Subword tokenization - Githubissues

CUNY-CL / yoyodyne

Small-vocabulary sequence-to-sequence generation with optional feature conditioning

Apache License 2.0

25 stars 15 forks source link

Subword tokenization #162

Open bonham79 opened 4 months ago

bonham79 commented 4 months ago

What are people's thoughts on adding preprocessing scripts to allow BPE-like tokenization of characters? Technically we already support this (just tokenize your input and use delineation function). But wonder if we see it as worthwhile as also writing up the scripting so it can be managed by the repo as well?

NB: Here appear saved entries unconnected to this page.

compound	space group	system	method	surface energy per unit area [J m-2]
LaCuO3	P2_1/c	(100)-oriented surface, film thickness 12.8 Å	r²SCAN+D4	0.81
According to DFT (r2SCAN), the molybdenum niobium nitride MoNbN (P3m1) (on the lattice of TaNbN) has a density of electronic states g(E) within roughly 0.2 eV on either side of the Fermi level of 0.649 states/eV per atom and an avg. Fermi velocity v_F of 5.465 10⁵ m/s.
According to DFT-PBEsol, K2NiF4-type Sr₂MoO₄ (-1.5% biaxial strain in the (001) plane) has a density of electronic states g(E) within roughly 0.2 eV on either side of the Fermi level of 0.291 states/eV per atom, an energy difference ΔE with respect to the unstrained lattice of 7.419 meV atom⁻¹ and a direction-averaged in-plane stress σ_ip (positive for tension) of -5.756 GPa.
According to DFT-PBE, the Nb-V-Ga compound NbVGa₆ (C2/m) has a density of electronic states g(E) within roughly 0.2 eV on either side of the Fermi level of 0.197 states/eV per atom.
Measurements on Pd (Fm-3m) find a shear modulus of 48 GPa (fcc, 293 K), a Young's modulus of 124 GPa (fcc), a C11 of 234.1 GPa (0 K, low-temperature limit) and a C12 of 176 GPa (single crystal, 300 K). At the DFT (LDA) level, Pd (Fm-3m) shows a density of electronic states g(E) within roughly 0.2 eV on either side of the Fermi level of 2.041 states/eV per atom, an avg. Fermi velocity v_F of 3.032 10⁵ m/s, a G_VRH of 57.00 GPa, a VRH Young's modulus of 158.2 GPa, an elastic modulus C11 of 275.8 GPa and an elastic modulus C12 of 214.1 GPa.
At the DFT-PBEsol level, the Mo-Ru compound MoRu (R-3m) shows a density of electronic states g(E) within roughly 0.2 eV on either side of the Fermi level of 1.037 states/eV per atom, an avg. Fermi velocity v_F of 5.410 10⁵ m/s and a total energy with respect to the Amm2 structure of -32.42 meV atom⁻¹.
According to DFT (LDA), the Pd-Ag-Cu-In compound Pd₃AgCuIn (P3m1) has a density of electronic states g(E) within roughly 0.2 eV on either side of the Fermi level of 0.349 states/eV per atom.
According to DFT (r2SCAN), the Pt-Cu-Al compound PtCu₃Al₆ (Pm) has a density of electronic states g(E) within roughly 0.2 eV on either side of the Fermi level of 0.246 states/eV per atom.
According to r2SCAN+rVV10, V₂SSe₃ (P3m1) has a density of electronic states g(E) within roughly 0.2 eV on either side of the Fermi level of 0.141 states/eV per atom, an electron spin polarization in an energy window around E_F of -33.47 % and a highest spin moment of any atom of 1.066 μB.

Computed values

- tetragonal ScCuOS in P4/nmm, pressurized to 5 GPa: r2SCAN+SOC volume 13 Å³ per atom
- tetragonal AuMgCu₂ in P4/mmm: PET-OMAD-S (machine-learned potential) lowest optical phonon at the zone centre (negative if imaginary) 119.2 cm⁻¹
- monoclinic BeIn₂SnAs₂P₂ in C2, pressurized to 1 GPa: HSE06 (remark: without LO-TO splitting) top optical phonon 544 cm⁻¹
- tetragonal HfRh₂Pd in P4/mmm: r²SCAN volume 15 Å³ per atom
- CaPdO3 in P6322: HSE06 calculated smallest direct gap 3.663 eV
- tetragonal CaCuPtSi₂ in I4̄m2, ε_biax = +1.2% in the (001) plane: HSEsol calculated band gap 0.0 eV
- cubic BeTe in Fm3̄m: PBEsol energy of formation 0.1 eV per atom
- tetragonal CaPbO₂S in P4mm: r²SCAN energy of formation -1.7 eV per atom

Calculations on BaAl2B2O7 (R32, no. 155) with r²SCAN yield a mean high-frequency relative permittivity of 2.404, a long-wavelength index of refraction (isotropic average) of 1.551 and a birefringence Δn (n_e − n_o) of -0.077. Experimentally, it has an electronic permittivity of 2.3 (along c, square of the refractive index at the longest measured wavelength).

compound  symmetry  case  method  remark  result
Y3Sc2  R-3m  neutral missing Y atom (next to 3 Sc and 9 Y), 35-site supercell  HSE06  -  density of states within about 0.4 eV of the Fermi level 1.329 states/eV per atom
KTlCl2  R3m  -  PBEsol  -  electron effective mass 0.44 m_e
Sc2In2GaN5(010) surface  Immm  4.6 Å thick film  HSE06  -  mean distance to the nearest neighbour 2.171 Å; distance between the film's outermost nuclei 2.423 Å; shortest distance between two atoms 2.052 Å
Ta3TeS  Cmcm  -  rMS-RPBEl  doubtful: it includes the strain energy of another functional's geometry  formation energy -0.4 eV/atom
SnGe2Si3N8  Imm2  -  evGW0@PBEsol  -  calculated widest gap near the Fermi level 3.452 eV; calculated gap between filled and empty levels 3.452 eV
RbHS  R3m  K substituting for Rb, 1 in 12  DD-RSH-CAM  -  calculated widest gap near the Fermi level 6.115 eV; calculated gap between filled and empty levels 6.115 eV
MnPdPt3Zn3  Pmmm  -  r2SCAN  -  mean distance from Pt to its 12 nearest neighbours 2.739 Å
Pt2CuAl3  P-4m2  Pb substitutional on Al (next to 4 Pt), 1/12 substitution  r2SCAN  -  lattice constant a 4.209 Å; lattice constant c 11.68 Å; mean distance from the doped site to its 4 nearest neighbours 2.706 Å; change in volume per atom 2.862 %
In4AlN5  Cm  neutral Al interstitial, 30-atom cell  r2SCAN  -  largest shift of a host atom 0.361 Å
PtAg3  R-3m  -  HSE06  -  density of states within about 0.2 eV of the Fermi level 0.273 states/eV per atom; mean Fermi velocity 11.93 10⁵ m/s
Ca2MgO3  P-3m1  (11-20) surface, 6.5 Å film  sX-LDA  -  calculated smallest direct gap 3.426 eV
ScZr4Cu  P4/mmm  -  vdW-DF-cx  -  density of states within about 0.2 eV of the Fermi level 1.213 states/eV per atom
La2AuGe  P4/mmm  -  HSE06  -  density of states within about 0.4 eV of the Fermi level 0.651 states/eV per atom
Ba3CaLa2N4  Pm  -  PET-OMat-S (machine-learned potential)  doubtful: it includes the strain energy of another functional's geometry  formation energy -0.8 eV/atom
SnGe3(010) surface  Pmm2  13.7 Å film with H-terminated surfaces  r2SCAN  -  work function 4.3 eV
MnNi4Ge  C2/m  (100) surface, 3.7 Å film  PET-OMat-S (machine-learned potential)  -  surface energy 2.3 J/m2
MgScPd5Pt  I212121  -  HSE06  -  density of states within about 0.4 eV of the Fermi level 0.628 states/eV per atom; energy of mixing from MgScPd6 and MgScPt6 in the P4/mmm structure 6.800 meV/atom
Rb2SnBr5Cl  I4mm  -  HSE06  -  energy of mixing from Rb2SnBr6 and Rb2SnCl6 in the Fm-3m structure 2.226 meV/atom
ScBi2S4Cl  C2/m  -  r2SCAN  -  electron effective mass 0.45 m_e
Ag2CuSbSe4  I-42m  Mg substitutional on Ag, 1/8 substitution  PBEsol  -  density of states within about 0.4 eV of the Fermi level 0.386 states/eV per atom
SrCrMn2F8(100) surface  Cmmm  10.5 Å thick film  r²SCAN+rVV10  not the ground state  largest spin moment on one atom 4.448 μB
In3Se4  R-3m  Co substituting for In (3-fold site), 1 in 12  r²SCAN+rVV10  -  lattice constant a 3.976 Å; lattice constant c 38.04 Å; mean distance from the doped site to its 3 nearest neighbours 2.441 Å; change in volume per atom -1.550 %
Ga6P5As  P31m  -  PBEsol  -  volume 20 Å³/atom
TaPd6Cu5  Cmmm  -  r²SCAN+SOC  -  calculated band gap 0.0 eV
DFT results

| formula | space group | theory | remark | result |
|---|---|---|---|---|
| Mg3ZnSi2O8 | Cm | HSE06 | without LO-TO splitting | highest zone-center phonon 890 cm-1 |
| ScMgAl | Imma | optB88-vdW | - | formation energy -0.22 eV/atom |
| Cd2HgBeS4 | Pmm2 | PBEsol | - | formation energy -0.60 eV/atom |
| ScLaPt2Al2 | P-3m1 | PBEsol | - | elastic constant C33 111.0 GPa; elastic constant C44 8.29 GPa; Poisson's ratio (Hill average) 0.399 |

Simulation summary

1. La2Al2Si (space group Cmcm): r²SCAN total magnetic moment per atom 0.10 μB per atom
2. Rb5Ni4O9 (space group Imm2): r²SCAN computed electronic band gap 0.57 eV
3. NH4P (space group P-1): PBE+D3 volume 10.5 A^3/atom
4. LiFeAs (space group P63mc): r²SCAN mass density 4.90 g/cc, energy of cohesion 3.29 eV per atom, DOS at E_F 0.37 per eV per atom
5. Hf2GeO2 (space group P-3m1): r²SCAN volume 14.5 A^3/atom
6. MnNiSi (space group P-62m): r2SCAN+rVV10 (remark: the magnetic order is undecided) site magnetic moment (max.) 3.27 μ_B, saturation magnetization 1.06 T, Fermi-level spin polarization magnitude 18 %, energy advantage of parallel spin alignment over the best alternative arrangement 3 meV per magnetic atom; vs experiment: MnNiSi (Pnma): saturation moment per atom 0.8733 μB (saturation magnetization)
7. Cu4TiSe4 (space group I-42m): r2SCAN+rVV10 incompressibility 74 GPa
8. NaLaEuH6 (space group P3): r²SCAN (remark: the crystal is unstable) decomposition energy per H2 released 0.74 eV per molecule
9. BaYCuFeO5 (space group P4mm): r2SCAN+U mass density 6.10 g/cc, E_compound − E_competing phases -15 meV atom⁻¹
10. Ba3MnO5 (space group I4/mcm): GGA-PBE total magnetic moment per atom 0.00 μB per atom
11. Cs3AlH4I2 (space group P4/nbm): r²SCAN mass density 3.61 g/cc, E_compound − E_competing phases 17 meV atom⁻¹, energy of cohesion 2.62 eV per atom
12. sulvanite Cu3NbS4: r2SCANh total magnetic moment per atom 0.00 μB per atom
13. MoNiAs (space group P-62m): the learned potential PET-OMATPES, at its own relaxed structure and not DFT's V (MLIP-relaxed) 13.32 A^3/atom, energy of formation from structural optimisation using only a machine-learning force field -0.192 eV per atom, E_hull (ML potential only, no DFT relaxation) 43 meV atom⁻¹
14. K2NbI4F2 (space group I4/mmm): r²SCAN computed electronic band gap 1.71 eV
15. Cs2CeInI6 (space group Fm-3m): r2SCAN+U volume 53.4 A^3/atom
16. Mg3ZnO3F2 (space group P3m1): r2SCAN+rVV10 incompressibility 80 GPa
17. Ag3BO3-II (space group R-3c): r²SCAN G-modulus 16 GPa, Young's modulus (Y) 44 GPa
18. AcAgO3 (space group Pm-3m): r²SCAN formation energy per atom -1.83 eV per atom
19. MoF3 (space group R-3): r2SCAN+U computed electronic band gap 4.34 eV
20. NaVF3 (space group Imma): r2SCAN+U site magnetic moment (max.) 2.26 μ_B, saturation magnetization 0.00 T, energy advantage of parallel spin alignment over the best alternative arrangement -7 meV per magnetic atom
21. NaRhP (space group P4/nmm): r2SCAN+rVV10 mass density 5.03 g/cc, energy of cohesion 4.17 eV per atom, DOS at E_F 0.631 per eV per atom
22. KNaSe (space group P-62m): r2SCAN+rVV10 mass density 2.84 g/cc, E_compound − E_competing phases 32 meV atom⁻¹, energy of cohesion 2.87 eV per atom
23. V2P (space group Pnma): r²SCAN G-modulus 113.9 GPa, Young's modulus (Y) 291 GPa
24. Nb5AuBeAl (space group Fmmm): r²SCAN mass density 8.71 g/cc, energy of cohesion 5.56 eV per atom, DOS at E_F 0.83 per eV per atom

CoCu10Pt [C2/m, No. 12], pressure: 1.5 GPa by DFT-HSE06 → electronic density of states near the Fermi level (within about 0.4 eV) 0.230 states/eV per atom, spin polarisation of the electronic states near the Fermi level -4.44 %, maximum site-projected spin moment 2.009 μB
NbN [Fm-3m] by TM → electronic density of states near the Fermi level (within about 0.4 eV) 0.452 states/eV per atom
Y2Zn2NiPtGe4 [C222] by HSE03 → electronic density of states near the Fermi level (within about 0.4 eV) 0.190 states/eV per atom, mixing energy relative to YZnNiGe2 and YZnPtGe2 in the I-4m2 structure -5.418 meV/atom
N6Nb5Ta [P-62m, No. 189] by DFT-HSE06 → electronic density of states near the Fermi level (within about 0.4 eV) 0.144 states/eV per atom
HfN6Ta2V3 [P-6m2, No. 187] by DFT-PBEsol → electronic density of states near the Fermi level (within about 0.4 eV) 0.373 states/eV per atom, G_Hill 191.9 GPa, polycrystalline Young's modulus (Hill) 482.3 GPa, C11 608.4 GPa, C12 189.9 GPa, C13 175.1 GPa
SeV2 [P4/nmm, No. 129] by BEEF-vdW → electronic density of states near the Fermi level (within about 0.4 eV) 0.841 states/eV per atom
Ag8Au3Cu [C2/m, No. 12] by DFT-PBEsol → electronic density of states near the Fermi level (within about 0.4 eV) 0.254 states/eV per atom, highest Gamma-point phonon wavenumber of the calculated cell 183.3 cm^-1
Ge3Sb4 [Fd-3m] by DFT-r2SCAN → electronic density of states near the Fermi level (within about 0.4 eV) 0.660 states/eV per atom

Task: estimate the HSE06 on r²SCAN geometries result for an O atom (bonded to 2 In and 2 Ga at 1.88 to 2.44 Å) in amorphous phase of In-Ga-Zn-O with 4:2:3 cation stoichiometry (quenched sample no. 5, free of defects) (remark: such values missed their lab check; a learned potential made the glass).
Answer: ¹⁷O quadrupole coupling constant (C_Q) 4.72 MHz

Q: What does HSE06 on r²SCAN geometries give for an O atom (bonded to 2 Ga; to 3 Ga without the defect; 3.30 Å from the defect) at interstitial H (charge -1; as a hydroxyl; nearest metals Ga at 2.2 Å, Ga at 2.7 Å, Ga at 3.0 Å, Ga at 3.2 Å and Ga at 3.3 Å) in amorphous-phase Ga₂O₃ (remark: such values missed their lab check; a learned potential made the glass; metals trap two of the electrons, and in HSE06 such forms are almost never as stable as charge +1; includes a lasting rearrangement of the glass)?
A: The ¹⁷O quadrupole coupling constant (C_Q) is 6.60 MHz.

Task: estimate the HSE06 on r²SCAN geometries result for an O atom (bonded to 3 In; to 2 In and 1 Zn without the defect; 2.71 Å from the defect) at interstitial H (charge -1; as H on metal; nearest metals Zn at 1.6 Å, In at 2.0 Å, Zn at 3.0 Å, Ga at 3.1 Å and Zn at 3.2 Å) in amorphous phase of In-Ga-Zn-O with 5:1:6 cation stoichiometry (remark: such values missed their lab check; a learned potential made the glass; usually not the lowest form at this charge).
Answer: ¹⁷O quadrupole coupling constant (C_Q) 2.99 MHz

Q: What does LAK on r²SCAN geometries give for an O atom (bonded to 2 In and 1 Ga; 3.76 Å from the defect) at interstitial H (charge +1; as a hydroxyl; nearest metals Ga at 2.3 Å, Ga at 2.3 Å, Zn at 2.5 Å, In at 2.9 Å and In at 3.0 Å) in low-density a-InGaZnO₄ (ρ = 5.53 g/cm³) (remark: such values missed their lab check; a learned potential made the glass; includes a lasting rearrangement of the glass)?
A: The ¹⁷O quadrupole coupling constant (C_Q) is 5.05 MHz.

Task: estimate the HSE06 on r²SCAN geometries result for an O atom (bonded to 2 In and 1 Ga; 3.75 Å from the defect) at interstitial H (charge +1; as a hydroxyl; nearest metals In at 2.6 Å, Zn at 2.6 Å, In at 2.7 Å, In at 2.8 Å and Ga at 3.2 Å) in amorphous phase of In-Ga-Zn-O with 4:1:1 cation stoichiometry (remark: such values missed their lab check; a learned potential made the glass).
Answer: ¹⁷O quadrupole coupling constant (C_Q) 6.22 MHz

Task: estimate the LAK on r²SCAN geometries result for an O atom (bonded to 3 Zn; to 1 In and 3 Zn without the defect; 3.46 Å from the defect) at interstitial H (charge +1; as a hydroxyl; nearest metals Zn at 2.3 Å, Zn at 2.4 Å, Zn at 2.4 Å, In at 2.5 Å and Zn at 2.6 Å) in amorphous phase of In-Ga-Zn-O with 1:1:4 cation stoichiometry (remark: such values missed their lab check; a learned potential made the glass; includes a lasting rearrangement of the glass).
Answer: ¹⁷O quadrupole coupling constant (C_Q) 2.94 MHz

Task: estimate the LAK on r²SCAN geometries result for an O atom (bonded to 3 In; 3.77 Å from the defect) at interstitial H (charge +1; as a hydroxyl; nearest metals Zn at 2.2 Å, In at 2.5 Å, In at 2.6 Å, In at 2.7 Å and In at 2.9 Å) in amorphous phase of In-Ga-Zn-O with 10:1:1 cation stoichiometry (remark: such values missed their lab check; a learned potential made the glass).
Answer: ¹⁷O quadrupole coupling constant (C_Q) 2.14 MHz

Task: estimate the HSE06 on r²SCAN geometries result for an O atom (bonded to 3 Ga; 3.99 Å from the defect) at interstitial H (charge -1; as H on metal; nearest metals Ga at 1.7 Å, Ga at 1.8 Å, Ga at 3.2 Å, Ga at 3.3 Å and Ga at 3.6 Å) in amorphous ternary oxide containing gallium and zinc in a mole ratio of 2 to 1 (remark: such values missed their lab check; a learned potential made the glass; usually not the lowest form at this charge; includes a lasting rearrangement of the glass).
Answer: ¹⁷O quadrupole coupling constant (C_Q) 4.43 MHz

kylebgorman commented 4 months ago

I am weakly opposed. It is a big source of complexity in FairSeq and we don't have any reason to suppose it improves things on this task. (That said, fork and try it out and if it works better than expected...)

The one context I could imagine something vaguely similar if if we support using pretrained encoders---which we should. (I think there's an existing issue for that.) Then you'd just delegate the tokenization to the model's tokenizer.

Adamits commented 4 months ago

I think maybe an example (in /examples) would be appropriate if we want to do this, where you use existing or custom code to tokenize your data with your tokenizer of choice, write it to a new train/dev/test file, and then run yoyodyne on the data?

kylebgorman commented 4 months ago

examples is the wild west, do what you will there, within reason ;)

bonham79 commented 4 months ago

Those were my exact thoughts. Use if wanted, drop if not necessary. Probably will do decently on deep orthography inflection tasks.